Multiple streams are coming into each device, which it needs to decode individually. This requires more computing power on the device compared to the MCU approach since the server does not process the streams anymore. However, this is still less computing power compared to P2P as each connected device only has to encode and upload its set of media once. This method, however limits scalability to some extent since the more devices, the more streams that each device needs to decode. Computationally, this is far better than a P2P mesh but worse than the MCU architecture. Compared to the same MCU, the SFU architecture greatly reduces the central server load since there is now little processing happening - the streams are simply being forwarded to each endpoint.
Scalability
The limiting factor regarding scalability for SFU-based architecture is often the computer power available on the connected devices. Since activities such as transcoding and layout happen on the device, compute power requirements increase as there are more streams that need to be displayed.
In theory, this would make SFUs somewhere between P2P and MCUs in terms of scalability. However, for all practical purposes, most devices do not subscribe to all streams in a video call and only display a certain number of streams. There are also several other optimizations available for making SFUs more suitable for larger group calls.
Performance
The video call load in the SFU-based architecture is split between the SFU and the connected devices to the call. The task of forwarding media to all devices is given to the SFU, while the task of transcoding media is left to the individual connected devices.
Connected Devices: Every device connected to the call may have to receive and decode all media streams belonging to connected users on the call. This task is not trivial and limits how many users can join in a call. Often, there needs to be some optimization on the client side, such as only displaying the media streams from a certain number of connected users which can help the call to scale. These tasks are computationally heavy but can be handled by modern devices. However, legacy devices may not be able to handle it as well.

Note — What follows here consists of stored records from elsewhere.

With TASK, we obtain for a neutral As vacancy defect (v_{As}) (8-fold site) in Mg₄CsAs₃ (No. 123) (supercell size: 32 atoms) a largest single-site spin moment (m_max) of 0.017 Bohr magnetons. Calculations on the (100) surface plane of AlGaSrSe₄ (No. 125) (d_slab = 3.8 Å) with HISS yield a CBM depth below vacuum of 2.9 eV. With GFN1-xTB (tight binding), we obtain for MoW₂NbS₈ (No. 44) an average DOS within approximately ±0.4 eV of the Fermi level of 0.393 states/eV per atom. Calculations on Cu₂MnO₅ (No. 12) with r2SCAN+rVV10 yield an average DOS within approximately ±0.4 eV of the Fermi level of 0.507 states/eV per atom. Calculations on GaAgMgSe₃ (No. 8) with DFT (PBEsol) yield a Hill-averaged shear modulus G_H of 15.03 GPa, a VRH Young's modulus of 41.27 GPa and a VRH Poisson's ratio of 0.373. Calculations on Pd₅Fe₄ (No. 139) with DFT (PBEsol) yield an average DOS within approximately ±0.4 eV of the Fermi level of 0.954 states/eV per atom, a DOS spin polarization near E_F of -55.62 % and a largest single-site spin moment (m_max) of 2.978 Bohr magnetons. With PBEsol+DMFT, we obtain for In₆MnZr₃ (No. 6) a calculated E_gap of 0.0 eV. With HSE06 hybrid DFT, we obtain for Mg substituting for Ti (6-fold site) in Ti3AlC2 (P63/mmc) (1 in 24) an average DOS within approximately ±0.4 eV of the Fermi level of 0.227 states/eV per atom. With r2SCAN meta-GGA, we obtain for neutral Pt on the S site (Pt_{S}) in a sheet of PtS₂ (supercell size: 36 atoms) a calculated largest energy gap near the Fermi level of 1.889 eV and a calculated E_LUMO − E_HOMO of 1.889 eV. Calculations on the (110) surface plane of CoRuSc₂ (No. 123) (d_slab = 8.8 Å) with HISS yield a calculated E_gap of 0.0 eV. With r2SCAN meta-GGA, we obtain for the (001) surface plane of Sn₂MoO₆ (No. 136) (d_slab = 14.6 Å) a mean NN distance of 1.968 Å, an extent of the slab's atomic coordinates along the surface normal of 13.14 Å and a minimum distance between any two atoms of 1.738 Å. Calculations on the (110) surface plane of Al₂CS (No. 122) (d_slab = 8.9 Å) with rMS-RPBEl yield a CBM depth below vacuum of 3.7 eV.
Computed values

[r²SCAN+U] Fe3O4 (space group No. 74): volume per atom = 10.7 A^3/atom; vs measured: Fe3O4 (Fd-3m): volume 10.56 Å³/atom (diffraction)
[r²SCAN+D4] Ag2S (space group No. 63): volume per atom = 21.2 A^3/atom; vs measured: Ag2S (P21/c): volume 18.90 Å³/atom (diffraction)
[DFT-r2SCAN] Ni2PbSc2 (space group No. 127): volume per atom = 17.4 A^3/atom
[r²SCAN+U+rVV10] Cl5Cs3Ni (space group No. 140): volume per atom = 33.2 A^3/atom
[r²SCAN+rVV10] double perovskite Ca2MnO6W: volume per atom = 11.8 A^3/atom
[DFT-r2SCAN] CrGa3Sc2 (space group No. 194): volume per atom = 17.2 A^3/atom
[r²SCAN+rVV10] AuBrCs2O2 (space group No. 63): volume per atom = 25.6 A^3/atom
[DFT-r2SCAN] Mn2NbSi2 (space group No. 139): volume per atom = 13.7 A^3/atom
[DFT-PBE] BiCsSn (space group No. 62): volume per atom = 45.1 A^3/atom
[DFT-r2SCAN] K2NbS3 (space group No. 12): volume per atom = 27.2 A^3/atom
[r²SCAN+rVV10] MnO3Pb (space group No. 13): volume per atom = 14.0 A^3/atom
[DFT-HSE06] chalcopyrite BeSiN2 (space group I-42d): volume per atom = 8.3 A^3/atom; vs measured: BeSiN2 (Pna21): volume 8.36 Å³/atom (diffraction)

Computed values

rev-vdW-DF2 predicts that Ta4GeS7 (R3m, #160) (middle pair) has a density of electronic states g(E) within roughly 0.4 eV on either side of the Fermi level of 0.565 states/eV per atom.
PBEsol predicts that V2Co (I4/mcm, #140) has a density of electronic states g(E) within roughly 0.4 eV on either side of the Fermi level of 1.183 states/eV per atom.
HSEsol predicts that a Mg-on-Ti substitution (site 2 of 2) in Ti4TaV3C4 (R3m, #160) (1 in 8) has a density of electronic states g(E) within roughly 0.4 eV on either side of the Fermi level of 0.485 states/eV per atom.
SG4 predicts that Ti3Ru3Ir2PtSn3 (Imm2, #44) has a density of electronic states g(E) within roughly 0.4 eV on either side of the Fermi level of 0.373 states/eV per atom and an enthalpy of mixing ΔH_mix from the I-4m2 end members TiRuIrSn and TiRuPtSn of -1.089 meV per atom.
MS-PBEl gives Pt3NiCuAl7 (Amm2, #38) a density of electronic states g(E) within roughly 0.4 eV on either side of the Fermi level of 0.364 states/eV per atom.
r²SCAN gives a Ge-on-Si substitution in Y2PtSi3 (P6/mmm, #191) (1 in 12) a density of electronic states g(E) within roughly 0.4 eV on either side of the Fermi level of 0.303 states/eV per atom.
r²SCAN+SOC predicts that a Cd-on-Ca substitution in CaAl4 (I4/mmm, #139) (1 in 9) has a density of electronic states g(E) within roughly 0.4 eV on either side of the Fermi level of 0.310 states/eV per atom.
r²SCAN gives a neutral Fe vacancy in NbFeNiGa (F-43m) (32-atom cell) a density of electronic states g(E) within roughly 0.4 eV on either side of the Fermi level of 0.471 states/eV per atom, a spin polarization ratio near the Fermi energy of 8.25 %, a total spin magnetic moment of the cell of 14.1 μ_B and a maximum local spin moment of 1.712 μ_B.
M11-L gives SrAlSi2 (P-3m1, #164) a density of electronic states g(E) within roughly 0.4 eV on either side of the Fermi level of 0.156 states/eV per atom.
optB86b-vdW gives a neutral Sn-on-S antisite (site 4 of 7) in ordered SnS1.75Te0.25 (Pm, #6) (24-atom cell) a density of electronic states g(E) within roughly 0.4 eV on either side of the Fermi level of 0.233 states/eV per atom.
r²SCAN+rVV10 predicts that a Mo-on-Fe substitution (site 1 of 4) in Fe4Co4PtNi (P4mm, #99) (1 in 16) has a density of electronic states g(E) within roughly 0.4 eV on either side of the Fermi level of 0.509 states/eV per atom, a spin polarization ratio near the Fermi energy of -33.63 % and a maximum local spin moment of 3.144 μ_B.
r²SCAN predicts that Ca6Sc2Cu3Au5 (I4mm, #107) has a density of electronic states g(E) within roughly 0.4 eV on either side of the Fermi level of 0.629 states/eV per atom and an enthalpy of mixing ΔH_mix from the P4/mmm end members Ca3ScAu4 and Ca3ScCu4 of -0.823 meV per atom.
PBEsol predicts that HfCoGe (P4/nmm, #129) has a density of electronic states g(E) within roughly 0.4 eV on either side of the Fermi level of 0.705 states/eV per atom.
HSE06 predicts that the neutral La vacancy (next to 8 Si and 4 Zn) in LaZnSi (I-4m2, #119) (30-atom cell) has a density of electronic states g(E) within roughly 0.4 eV on either side of the Fermi level of 0.414 states/eV per atom.
TM predicts that a neutral Cu interstitial in SnSi7 (P21/m) (32-atom cell) has a density of electronic states g(E) within roughly 0.4 eV on either side of the Fermi level of 0.159 states/eV per atom.
HSE12s gives SrMgSc2Au4 (R-3m, #166) a density of electronic states g(E) within roughly 0.4 eV on either side of the Fermi level of 0.523 states/eV per atom.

DFT results

Calculations on double perovskite Ba2InTaO6 with r2SCAN meta-GGA yield a density of 7.73 g/cc, an energy above the convex hull of competing phases of -71 meV/atom and an atomization energy per atom of 6.13 eV per atom.
Calculations on ilmenite NaSbO3 with optB86b-vdW yield a density of 4.84 g/cc and an energy above the convex hull of competing phases of -85 meV/atom. As measured, NaSbO3 (R-3) has a density of 4.8 g/cm³ (powder, commercial grade, about 95% pure).
With r2SCAN meta-GGA, we obtain for TiMoTc2 in Fm-3m a density of 9.50 g/cc, an energy above the convex hull of competing phases of -50 meV/atom, an atomization energy per atom of 6.11 eV per atom and a density of states at the Fermi level of 0.32 per eV per atom.
With r2SCAN meta-GGA, we obtain for Cu3NbTe2Se2 in Cmm2 a density of 5.89 g/cc, an energy above the convex hull of competing phases of 2 meV/atom and an atomization energy per atom of 3.94 eV per atom.
With r2SCAN+rVV10, we obtain for YMoB4 in Pbam a density of 5.99 g/cc, an energy above the convex hull of competing phases of -42 meV/atom and an atomization energy per atom of 6.61 eV per atom.
With r2SCAN meta-GGA, we obtain for Zr3AlC in P4/mbm a density of 5.65 g/cc, an energy above the convex hull of competing phases of 60 meV/atom, an atomization energy per atom of 6.28 eV per atom and a density of states at the Fermi level of 0.38 per eV per atom.
With r2SCAN meta-GGA, we obtain for Gd2Si2O7 in P-1 a density of 5.91 g/cc, an energy above the convex hull of competing phases of -24 meV/atom and an atomization energy per atom of 6.83 eV per atom. Experimentally, it has a density of 5820 kg/m³, or 5.82 g/cm³ (293 K).
With r2SCAN meta-GGA, we obtain for Fe3CoGa in Cm a density of 8.23 g/cc, an energy above the convex hull of competing phases of 57 meV/atom, an atomization energy per atom of 4.43 eV per atom and a density of states at the Fermi level of 0.44 per eV per atom.
Calculations on Ti2Rh6B in Fm-3m with r2SCAN meta-GGA yield a density of 9.99 g/cc, an energy above the convex hull of competing phases of -61 meV/atom, an atomization energy per atom of 6.07 eV per atom and a density of states at the Fermi level of 0.56 per eV per atom.
Calculations on tetragonal double perovskite Sr2CaWO6 with r2SCAN meta-GGA yield a density of 5.95 g/cc, an energy above the convex hull of competing phases of 17 meV/atom and an atomization energy per atom of 6.10 eV per atom.
With r2SCAN meta-GGA, we obtain for SrSi4O9 in P321 a density of 3.62 g/cc, an energy above the convex hull of competing phases of 49 meV/atom and an atomization energy per atom of 6.35 eV per atom.
With r2SCAN meta-GGA, we obtain for Sr5CaO6 in C2/m a density of 4.79 g/cc, an energy above the convex hull of competing phases of 17 meV/atom and an atomization energy per atom of 5.33 eV per atom.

r²SCAN+rVV10 gives AlC2O3 (space group C2/m) a lowest optical vibration at Γ of 146 cm⁻¹ and a highest vibration at Γ, with the longitudinal shift of 1833 cm⁻¹.
GGA-PBE gives the strontium tantalum hydride SrTaH3 (space group Pm-3m, cubic) a formation energy of 0.03 eV per atom.
phonons alone in PBEsol, at 300 K predicts that Al (space group P-3m1, trigonal) has a mean free path of electrons at 300 K of 18.9 nm.
r2SCAN meta-GGA predicts that KNa2Cu3P2 (space group R-3m) (temperature: 300, doping: 20) has a conductivity mass with 10²⁰ electrons per cm³ at 300 K of 0.33 mₑ, a complexity factor with 10²⁰ electrons per cm³ at 300 K of 7.7, a peak power factor with electrons at 300 K for 10 fs along the best axis of 26.1 μW/(cm K²), a conductivity mass with 10²⁰ holes per cm³ at 300 K of 0.61 mₑ, a complexity factor with 10²⁰ holes per cm³ at 300 K of 2.1 and a peak power factor with holes at 300 K for 10 fs along the best axis of 9.0 μW/(cm K²).
r²SCAN+rVV10 predicts that Be2P2S6 (space group C2/m) has a net magnetic moment of 0.00 μB per atom.
r2SCAN meta-GGA gives NiAs-type PtSb (space group P63/mmc) a share of sunlight that a flat surface absorbs of 29 %, a plasmonic quality −ε1/ε2 at 633 nm of 0.79, a reflectance at 633 nm of 70 % and a transmittance of daylight through a film 10 nm thick of 25 %.
r2SCAN meta-GGA gives Ga2Si2O7 (space group P-1, triclinic) (remark: without LO-TO splitting) a highest zone-center phonon frequency of 1160 cm⁻¹.
Experiment gives WOBr3 (phase not stated) a density of 5.87 g/cm³. r2SCAN meta-GGA predicts that WOBr3 (space group Immm, orthorhombic) has a density of 5.41 g/cm³, an energy above competing phases of -9 meV/atom and a cohesive energy of 4.05 eV/atom.
r2SCAN meta-GGA gives the barium iridium gallium germanide BaIrGaGe2 (space group Imm2, orthorhombic) a net magnetic moment of 0.00 μB per atom.
r2SCAN meta-GGA gives WCsAsO6 (space group P3, trigonal) a density of 5.37 g/cm³, an energy above competing phases of 94 meV/atom and a cohesive energy of 5.07 eV/atom.
r2SCAN meta-GGA predicts that jervisite (ScNaSi2O6) has a density of 3.21 g/cm³, an energy above competing phases of -32 meV/atom and a cohesive energy of 6.31 eV/atom.
r2SCAN meta-GGA predicts that the lithium scandium oxide LiScO2 (space group I41/amd, tetragonal) has an electronic permittivity of 3.94, a lowest optical vibration of 150 cm⁻¹, a highest vibration at Γ, with the longitudinal shift of 768 cm⁻¹ and a frequency of Li in step with its own copies of 347 cm⁻¹.
r²SCAN+rVV10 gives the zirconium telluride ZrTe5 (space group Cmcm, orthorhombic) a plasmonic quality −ε1/ε2 at 633 nm of 0.00, a reflectance at 633 nm of 47 %, a transmittance of daylight through a film 10 nm thick of 47 %, a contrast of the reflectance between polarisations at 633 nm of 27 points, a mean ε2 of the transitions between bands from 800 to 2500 nm of 30.7 and a mean absorption of a small sphere in water from 700 to 1350 nm of 3.6 μm² per μm³.
r²SCAN+rVV10 predicts that the lanthanum indium iodide LaIn2I5 (space group Amm2, orthorhombic) has a density-of-states mass of the electrons of 3.87 mₑ, an electron mass in the lightest direction of 3.16 mₑ, an electrons' distance to the next band at their edge of 0.19 eV, a density-of-states mass of the holes of 1.55 mₑ, a hole mass in the lightest direction of 0.32 mₑ and a holes' distance to the next band at their edge of 0.18 eV.
r2SCAN meta-GGA gives Ti2WCo9 (space group R3m) a root-mean-square Fermi velocity of 1.97 10⁵ m/s and an excess of the majority spin's squared plasma frequency over the minority's of -1.2 eV².
r2SCAN meta-GGA predicts that double perovskite NbInBa2O6 has an electronic permittivity by r2SCAN of 4.53.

formula & symmetry & case & method & remark & result \\
\hline
NdIrSb (neodymium iridium antimonide) & I4$_1$md, No. 109 & P = 3 GPa & HSE & - & calculated energy band gap 0.00 eV \\
ordered Mg$_{0.5}$Cd$_{0.5}$S & P3m1, No. 156 & under biaxial strain of +2% in the (10$\bar{1}$0) plane & GLLB-SC & - & reciprocal of the direction-averaged inverse hole effective mass 0.659 m₀ \\
intermetallic MnAlSn & P4/nmm, No. 129 & parallel spin alignment & GGA-PBEsol & - & largest on-site spin moment 2.009 μB; D(E) averaged from about 0.4 eV below to about 0.4 eV above E$_F$ 0.626 states/eV per atom; spin polarisation near the Fermi level -27.70 % \\
ZnAgSb (zinc silver antimonide) & P6$_3$mc, No. 186 & - & GGA-PBEsol & doubtful & D(E) averaged from about 0.2 eV below to about 0.2 eV above E$_F$ 0.376 states/eV per atom \\
Ca$_4$H$_6$BrCl & C2/m, No. 12 & -3% strain applied along the [010] axis & MS0 & - & reciprocal of the direction-averaged inverse hole effective mass 0.315 m₀ \\
NbMo$_2$CrN$_4$ (niobium molybdenum chromium nitride) & P3m1, No. 156 & ordered P3m1 structure with 4% unlike-atom pairs & LAK & - & D(E) averaged from about 0.4 eV below to about 0.4 eV above E$_F$ 0.538 states/eV per atom \\
intermetallic HfCuGa$_2$ & Cmcm, No. 63 & - & optB88-vdW & - & calculated energy band gap 0.00 eV \\
CaCrMoO6 & Cm & - & r²SCAN & - & net magnetic moment μ 0.22 μB/atom \\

{"compound": "La4B4ICl4", "space_group": "C2/m", "method": "r²SCAN+rVV10", "closest B–B contact distance [angstrom]": 1.59, "NN La–B separation [angstrom]": 2.66, "NN La–Cl separation [angstrom]": 2.93, "NN La–I separation [angstrom]": 3.49}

Calculated properties

At the DFT (PBEsol) level, the ilmenite-type MgGeO3(11-20) surface (R-3) (7.4 Å thick layer) shows an ionization potential of 7.04 eV.
At the PBE+rVV10L level, Na4BiSb3Se8 (R-3m) (remark: doubtful: it includes the strain energy of another functional's geometry) shows an energy of mixing from NaBiSe2 and NaSbSe2 in the Fd-3m structure of 0.825 meV/atom.
At the PBE+D3 level, rock-salt CsF shows a computed band gap of 5.39 eV. Measurements on it find a band gap of 9.9 eV.
According to DFT (r2SCAN), gamma-Ge2SiN4 has a computed widest gap near the Fermi level of 2.234 eV and a computed gap between filled and empty levels of 2.234 eV.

First-principles data

orthorhombic La2Pd3Pb5 (Cmc21, No. 36) by r2SCAN meta-GGA → G-modulus 24 GPa, elastic modulus (E) 65 GPa
monoclinic Y2PtO5 (C2/m, No. 12) by r2SCAN meta-GGA → mass density 7.00 g/cm^3, energy relative to the most stable decomposition products 49 meV per atom, cohesive energy E_c 6.22 eV atom⁻¹
trigonal TiMo3Sn2 (P3m1, No. 156) by r2SCAN meta-GGA → average volume per atom 21.1 Å³ per atom
rhombohedral CrSiTe3 (R-3, No. 148) by r²SCAN+rVV10 → largest local moment 3.20 Bohr magnetons, magnetization 0.25 T, energy change from FM to the most stable non-FM ordering 1 meV per magnetic atom [measured: ordered moment 2.8 μB (rhombohedral van der Waals layered, single crystal, for Cr, 2 K, isothermal magnetization), saturation moment per atom 0.572 μB (single crystal, 2 K, SQUID magnetometry)]
eta-Mn3N2 by r2SCAN meta-GGA → mass density 6.05 g/cm^3, cohesive energy E_c 4.44 eV atom⁻¹, D(E_F) 0.28 per eV per atom
rhombohedral Mn8Si (R-3m, No. 166) by r2SCAN meta-GGA → mass density 6.25 g/cm^3, energy relative to the most stable decomposition products 92 meV per atom, cohesive energy E_c 3.42 eV atom⁻¹, D(E_F) 0.75 per eV per atom
trigonal BaMg2Sb2 (P-3m1, No. 164), (01-12)-oriented surface by r2SCAN meta-GGA → E_surf 0.57 J/m²
monoclinic Ca4SnBi4 (Pc, No. 7) by r2SCAN meta-GGA → E_f -0.75 eV atom⁻¹
triclinic LaCu3O6 (P-1, No. 2) by r2SCAN meta-GGA → theoretical band gap E_g 0.59 eV
Ru2Cu3 (Immm) by r2SCAN meta-GGA → average volume per atom 12.6 Å³ per atom
V4Mn2C5 (C2/m) by r2SCAN meta-GGA → E_f -0.39 eV atom⁻¹
Li2FeO3 (C2/m) by r²SCAN+U → E_f -1.84 eV atom⁻¹
monoclinic Ti3Nb2Sb (C2/m, No. 12) by r2SCAN meta-GGA → mass density 6.99 g/cm^3, energy relative to the most stable decomposition products 103 meV per atom, cohesive energy E_c 5.10 eV atom⁻¹, D(E_F) 0.98 per eV per atom
monoclinic Ti3SiO8 (C2/c, No. 15) by r²SCAN+U → average volume per atom 9.5 Å³ per atom
orthorhombic HoNiPb2 (Cmcm, No. 63), spin-paired calculation by r2SCAN meta-GGA → average volume per atom 23.8 Å³ per atom
tetragonal Cu2Mn4WTe8 (P-42m, No. 111) by r²SCAN+rVV10 → G-modulus 15 GPa, elastic modulus (E) 36 GPa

SFU: Since the SFU’s main job is to forward media, adding more users does not tremendously increase the load on the backend. However, like before, it is not a trivial task either and requires adequate backend resources to handle many users.
Cost
The SFU architecture costs often lie somewhere between P2P and MCU architecture types. This is due to the need to set up backend infrastructure other than signaling servers. However, this backend infrastructure does not process or composite the streams, leading to lower compute power requirements than the MCU architecture.
Infrastructure: Since SFUs only work on forwarding media streams and not transcoding or processing them, server costs are markedly lower than when working with the MCU architecture. Additional users do not cause a large change since the computing power for forwarding media is low.
Bandwidth: Since SFUs have many outgoing streams to all participants and do not mix/composite any streams, costs associated with bandwidth are generally higher when using SFU architecture.
Advantages
Here are the advantages associated with using SFU architecture:
- Better scalability than P2P architecture due to fewer connections between nodes and addition of an intermediary SFU to transfter all call streams.
- More cost-efficient than MCU architecture due to some tasks like transcoding being shifted to participant devices.
- Works with asymmetric bandwidth since there is only a single copy of every outgoing stream as compared to P2P which sends them to every device.
- It supports sending several resolutions (Simulcast, seen later).
Disadvantages
Here are the disadvantages of using SFU architecture:
- Latency is worse due to single-node architecture.
- It cannot scale to extremely high numbers of participants.
- Cost-effectiveness depends on where you run the SFU.
When to use the SFU architecture
In general, you don’t want to run a SFU without cascading. However, there are a few conditions where it may still be appealing:
- You want to run your own SFU and have control over it.
- Users are geographically close to each other.
- Number of users on a single call are relatively small.